What you should do
Set out exactly, line by line, the stretch of data below that begins at the line containing "volume 15.6 A^3/atom" and ends at the line containing "imaginary) 202.6 1/cm", with both ends kept.

*** Information

Calculated properties

According to ωB97M-V//r2SCAN+rVV10, hexamethyldisiloxane adsorbed on α-cristobalite SiO2(101) with 4.9 single silanols per nm² (molecularly adsorbed at 0.61 per nm²) (remark: the same calculation in r2SCAN+rVV10 missed its lab check) has an adsorption energy (negative if bound) of -0.90 eV. According to RPBE-D3//r2SCAN+rVV10, atomic H adsorbed on amorphous Al2O3 with 7.2 F per nm² (coverage of 0.90 nm⁻²) (remark: not checked against measurements; one small patch, and a learned potential made the glass; the surface is metastable, as it has a lower form) has an adsorption energy (negative if bound) of -0.91 eV and an adsorption energy relative to ½ H2 of 1.38 eV. At the HSE06-D3//r2SCAN+rVV10 level, SiF2 adsorbate on Si(111) with a complete Si–H termination layer (molecularly adsorbed at 0.87 per nm²) (remark: not checked against measurements) shows an adsorption energy (negative if bound) of -0.35 eV. According to r2SCAN+rVV10, H2O adsorbed on a free monolayer of MoS2, with one top S in 16 missing (coverage 0.72 per nm², intact) (remark: not checked against measurements) has an adsorption energy (negative if bound) of -0.22 eV. At the HSE06-D3//r2SCAN+rVV10 level, atomic H adsorbed on chlorinated monoclinic HfO2(-111), with 2.3 terminal Cl and 6.9 bridging Cl per nm² (coverage 0.76 per nm²) (remark: not checked against measurements) shows an adsorption energy (negative if bound) of -0.79 eV and an adsorption energy relative to ½ H2 of 1.47 eV. According to vdW-DF2, SiH2(NEt2)2 adsorbed on Ru(0001), with a quarter layer of O in hcp hollows (2×2) (molecularly adsorbed at 0.57 per nm²) (remark: not checked against measurements; partly dissociated, with a bond stretched by over 18%; at best metastable, as a reacted form is lower in r2SCAN+rVV10; a bond of the surface opens) has an adsorption energy (negative if bound) of -0.99 eV. At the RPBE//rev-vdW-DF2 level, C2H4 adsorbed on Ir(111) already carrying 9.7 Zn adatoms per square nanometre (slab cell with a surface area of 1.03 nm²) (remark: the same calculation in rev-vdW-DF2 missed its lab check on clean surfaces) shows an adsorption energy E_ads (negative = bound) of 0.02 eV and a change in adsorption energy relative to the clean surface (positive = weaker binding) of 0.63 eV. At the rev-vdW-DF2 level, the aminosilane (CH3)3Si-N(CH3)2 on an otherwise adsorbate-free Co(0001) facet (molecularly adsorbed at 1.19 per nm²) (remark: the same calculation in r2SCAN+rVV10 missed its lab check) shows an adsorption energy (negative if bound) of -0.86 eV. According to optB88-vdW//rev-vdW-DF2, SiH3N(CH3)2 adsorbed on Mo(111) (remark: the same calculation in rev-vdW-DF2 missed its lab check; some starts fell apart, so it may be short-lived) has an adsorption energy E_ads (negative = bound) of -2.23 eV and a ΔE_form (ref. CH4(g), NH3(g), SiH4(g), H2(g)) of -0.66 eV. According to HSE06-D3//r2SCAN+rVV10, HexSH adsorbed on Si0.5Ge0.5(100)-(2×1), with one H on each dimer atom (molecularly adsorbed at 0.82 per nm²) (remark: not checked against measurements; one random arrangement of the alloy) has an adsorption energy (negative if bound) of -0.66 eV. At the rev-vdW-DF2 level, Ni(iPr-dad)2 adsorbed on Ni/Si-terminated NiSi(111) (iPr-dad: 1,4-diisopropyl-1,4-diazabutadiene) (remark: this method missed its lab check) shows an adsorption energy E_ads (negative = bound) of -1.86 eV and a formation energy referenced to solid Ni and gas-phase CH4, NH3 and H2 of 13.89 eV. According to r2SCAN+rVV10//rev-vdW-DF2, atomic Cl adsorbed on Si-terminated C54-TiSi2(111) (remark: the same calculation in rev-vdW-DF2 missed its lab check) has an adsorption energy E_ads (negative = bound) of -3.32 eV and a formation energy w.r.t. HCl(g) + H2(g) of -1.05 eV. At the optB88-vdW//rev-vdW-DF2 level, SiCl3I on Si-terminated tetragonal MoSi2(112) (remark: the same calculation in rev-vdW-DF2 missed its lab check) shows an adsorption energy E_ads (negative = bound) of -0.63 eV and a ΔE_form (ref. HCl(g), SiH4(g), HI(g), H2(g)) of -3.72 eV. According to optB88-vdW//rev-vdW-DF2, TaF4 adsorbed on N-terminated ε-TaN(10-11) (remark: the same calculation in rev-vdW-DF2 missed its lab check) has an adsorption energy E_ads (negative = bound) of -4.54 eV and a formation energy referenced to solid Ta and gas-phase HF and H2 of -7.78 eV. At the rev-vdW-DF2 level, CH2F2/RuAl(110), clean surface (molecularly adsorbed at 1.00 per nm²) (remark: the same calculation in r2SCAN+rVV10 missed its lab check) shows an adsorption energy (negative if bound) of -0.21 eV. At the rev-vdW-DF2//r2SCAN+rVV10 level, hexafluoroacetylacetone (enol) adsorbed on β-Si3N4(0001) with 6.0 NH2 and 6.0 NH per nm² (molecularly adsorbed at 0.67 per nm²) (remark: not checked against measurements; at best metastable, as a reacted form is lower in r2SCAN+rVV10) shows an adsorption energy (negative if bound) of -0.45 eV. At the RPBE//rev-vdW-DF2 level, TiI3 on N/Ti-terminated TiN(100) (remark: the same calculation in rev-vdW-DF2 missed its lab check) shows an adsorption energy E_ads (negative = bound) of -1.86 eV and a formation energy referenced to solid Ti and gas-phase HI and H2 of -4.45 eV. At the rev-vdW-DF2//r2SCAN+rVV10 level, trisilylamine adsorbed on AlN(0001), with NH2 on three in four of the top Al atoms and NH3 on the rest (molecularly adsorbed at 1.00 per nm²) (remark: not checked against measurements; the slab has an unscreened polarization field) shows an adsorption energy (negative if bound) of -0.46 eV. At the HSE06-D3//r2SCAN+rVV10 level, HF* on hexagonal La2O3(0001) hydroxylated to 10.0 OH per nm² (molecularly adsorbed at 0.83 per nm²) (remark: not checked against measurements; one of several forms of this termination; the surface is metastable, as it has a lower form; at best metastable, as a reacted form is lower in r2SCAN+rVV10) shows an adsorption energy (negative if bound) of -1.05 eV. At the ωB97M-V//r2SCAN+rVV10 level, SiHCl3 adsorbed on the hydroxylated monoclinic ZrO2 (-111) surface (4.5 bridging OH/nm²) (molecularly adsorbed at 0.75 per nm²) (remark: not checked against measurements; at best metastable, as a reacted form is lower in r2SCAN+rVV10; a bond of the surface opens) shows an adsorption energy (negative if bound) of -2.28 eV. According to RPBE-D3//r2SCAN+rVV10, SiCl2 precursor or gas species adsorbed on hydroxylated anatase TiO2(001), terminal OH site density 4.7/nm² (molecularly adsorbed at 0.78 per nm²) (remark: not checked against measurements; the gap nearly closes, so it's sensitive to the cell and method; the real surface's reconstruction is left out; a bond of the surface opens) has an adsorption energy (negative if bound) of -2.76 eV. According to optB88-vdW//rev-vdW-DF2, HN(CH3)2 on Si-terminated Mo5Si3(110) (remark: the same calculation in rev-vdW-DF2 missed its lab check) has an adsorption energy E_ads (negative = bound) of -1.14 eV and an energy of formation from CH4(g), NH3(g) and H2(g) of 0.74 eV.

* F6 O4 Pb1 Zr3 [Fm-3m, cubic], pressurized to 12 GPa: PET-OMAD-S (machine-learned potential) (remark: without LO-TO splitting) highest Γ-point phonon frequency 686 1/cm
* Pb2HfSnO6 [P4/mmm]: r2SCAN+rVV10 (remark: doubtful) directionally averaged hole effective mass (harmonic mean) 1.596 m0
* WMoO6 [P4mm], +1% biaxial strain in the (001) plane: GGA-PBE energy difference ΔE with respect to the unstrained lattice 3.314 meV per atom, mean in-plane normal stress in the tension-positive convention 3.880 GPa
* Ag1 Ga1 S1 Se1 [R3m, rhombohedral]: DFT-LDA density of states within about 0.2 eV of the Fermi energy 0.344 states/eV per atom
* Sb2 Ti1 Zn1 [R3m, rhombohedral]: PET-OMAD-S (machine-learned potential) mean atomic volume 28.9 A^3/atom
* SiNbAlC [P-3m1]: PET-OMat-S (machine-learned potential) GH 30.72 GPa, polycrystalline Young's modulus (Hill) 85.53 GPa, second-order elastic constant C11 252.5 GPa, second-order elastic constant C12 88.11 GPa, second-order elastic constant C13 70.80 GPa, second-order elastic constant C33 230.4 GPa
* Mg1 O3 Zn2 [P3m1, trigonal], pressurized to 12 GPa: GGA-PBEsol mean atomic volume 11.0 A^3/atom
* Ge4 Ni1 Pd1 Pt2 [Pm, monoclinic], pressurized to 4.5 GPa: PET-OMat-S (machine-learned potential) mean atomic volume 15.6 A^3/atom
* trigonal Te [P3221, trigonal]: r²SCAN lowest zone-center optical phonon frequency (negative if imaginary) 83.87 1/cm
* Si2 Sn1 [P3m1, trigonal]: PW91 calculated band gap 0.00 eV
* Mo1 S4 Ti1 [P-6m2, hexagonal]: DFT-LDA (remark: doubtful) density of states within about 0.2 eV of the Fermi energy 0.220 states/eV per atom
* B20 FeSi, +1.6% [001] uniaxial strain: GGA-PBE lowest zone-center optical phonon frequency (negative if imaginary) 202.6 1/cm
* Al1 In1 N3 Y1 [P21, monoclinic]: r²SCAN directionally averaged hole effective mass (harmonic mean) 1.892 m0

******

Solution to this task
* Ge4 Ni1 Pd1 Pt2 [Pm, monoclinic], pressurized to 4.5 GPa: PET-OMat-S (machine-learned potential) mean atomic volume 15.6 A^3/atom
* trigonal Te [P3221, trigonal]: r²SCAN lowest zone-center optical phonon frequency (negative if imaginary) 83.87 1/cm
* Si2 Sn1 [P3m1, trigonal]: PW91 calculated band gap 0.00 eV
* Mo1 S4 Ti1 [P-6m2, hexagonal]: DFT-LDA (remark: doubtful) density of states within about 0.2 eV of the Fermi energy 0.220 states/eV per atom
* B20 FeSi, +1.6% [001] uniaxial strain: GGA-PBE lowest zone-center optical phonon frequency (negative if imaginary) 202.6 1/cm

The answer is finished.